* Brief:
According to the passage on sound objects and screen size, what does a large mismatch between the position of an object's visible image and the location of its sound do to the viewers?

The direction of sound objects can diverge from the direction of visible objects on
a screen, depending on whether or not the actual screen size matches that used in
the production. For instance, if the mixing has been carried out in an environment
with a small screen, sound objects which are coupled to screen objects (e.g. voices
of actors) will be positioned within a relatively narrow cone as seen from the position
of the mixer. If this content is mastered to a sound-field-based representation and
played back in a theatrical environment with a much larger screen, there is a significant
mismatch between the wide field of view to the screen and the narrow cone of screen-related
sound objects. A large mismatch between the position of the visible image of an object
and the location of the corresponding sound distracts the viewers and thereby seriously
impacts the perception of a movie.

* Dataset excerpt:

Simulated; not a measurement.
{"formula": "Sr2Cu2NpS5", "space_group": "C2/m", "property": "Mössbauer parameters", "of": {"nucleus": "237Np"}, "method": {"name": "r²SCAN", "program": "dft", "known_error": "In our tests its isomer shifts missed 6 measured ones by 6 mm/s on average, of a range of 92."}, "notes": ["The parameters are for atoms at rest. They are calculated with harder PAW data than usual. Velocities are for the γ ray of 59.54 keV. The coupling is eQVzz, for the ground level's tabulated quadrupole moment Q of +3886 mb (Stone, IAEA, INDC(NDS)-0833, 2021).", "The isomer shift is against NpAl₂, from the density at the nucleus by a straight line that is fitted to the measured shifts of 6 sites. So few sites, of which only one is in a metal, make the known error itself unsure. The one of Np(VI) was missed by 16 mm/s when it was left out of the fit. We haven't compared this nucleus's calculated couplings with measured ones.", "Spin–orbit coupling is left out, which can move the gradients at and beside Np. In our tests it moved some heavy elements' by next to nothing, and Bi's in Bi₂Se₃ by over half.", "The gradients are those of the magnetic state, whose order, uneven filling of the orbitals or slight distortion can give a site a gradient or an asymmetry that the structure's symmetry forbids.", "The remaining notes are on the crystal's structure and ground state.", "A partly filled 5f shell has several states in r²SCAN, and a calculation can end in one that is up to 0.1 eV per atom above the lowest, with another gap and another ranking of the magnetic orders.", "The ground state's moments on neptunium are the spins alone, without the orbital moments that spin–orbit coupling brings. The real moments on neptunium, and their order, may be quite different, or they may vanish.", "r²SCAN puts the filled 5f levels of neptunium too high and the empty ones too low, so the real gap may be much wider than r²SCAN's.", "r²SCAN can choose the wrong magnetic order, or give one to a crystal that really has none."], "caution": "The crystal's structure or ground state is in some doubt; see the notes after the results.", "structure": {"cell": {"a": 13.056, "b": 3.983, "c": 9.298, "beta": 116.16}, "sites": [["Sr", "4i", 0.172, 0, 0.6991], ["Cu", "4i", 0.4406, 0, 0.6993], ["Np", "2a", 0, 0, 0], ["S", "2d", 0, 0.5, 0.5], ["S", "4i", 0.1549, 0, 0.3072], ["S", "4i", 0.3848, 0, 0.0707]], "relaxed_in": "r²SCAN", "starting_structure": "a calculated one, made by putting other elements into a structure from the Materials Project or the Crystallography Open Database and relaxing it with the learned potential PET-OMat"}, "values": {"sites": {"Np": {"isomer_shift_mm_per_s": 2, "quadrupole_coupling_mm_per_s": null}}}, "ground_state": {"method": "r²SCAN", "program": "dft", "energy_above_hull_meV_per_atom": 0, "magnetic_order": "antiferromagnetic", "kind_of_order_is_decided_in_this_method": false}, "notes_on_the_results": {"notes": ["At Np the calculation gives a quadrupole coupling eQVzz of +22.83 mm/s, from Vzz = +11.7 at 78° to its shortest bond (to S) and η = 0.72, with Vzz in 10²¹ V/m².", "No quadrupole coupling is given as a value, since the f shell may be partly filled, and this calculation can't be relied on for which of its orbitals are filled.", "No hyperfine field is given, since at Np it usually comes mostly from the 5f electrons' orbital moment, which needs spin–orbit coupling.", "The remaining notes are on the crystal's structure and ground state.", "The magnetic order is undecided, since the lowest states are too close to rank with confidence.", "The gap depends on the order: in r²SCAN and on the same k-points, another state, with a net moment of 3.0 μB per formula unit, has a gap that is 0.08 eV narrower."]}, "run_times": {"this_property": ["r²SCAN single point with electric field gradients (20 atoms, 120 k-points, spin-polarised, 800 eV cutoff): 79 s on 16 vCPUs (AMD EPYC)."]}}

* Problem solution:
It distracts them and thereby seriously impacts the perception of a movie.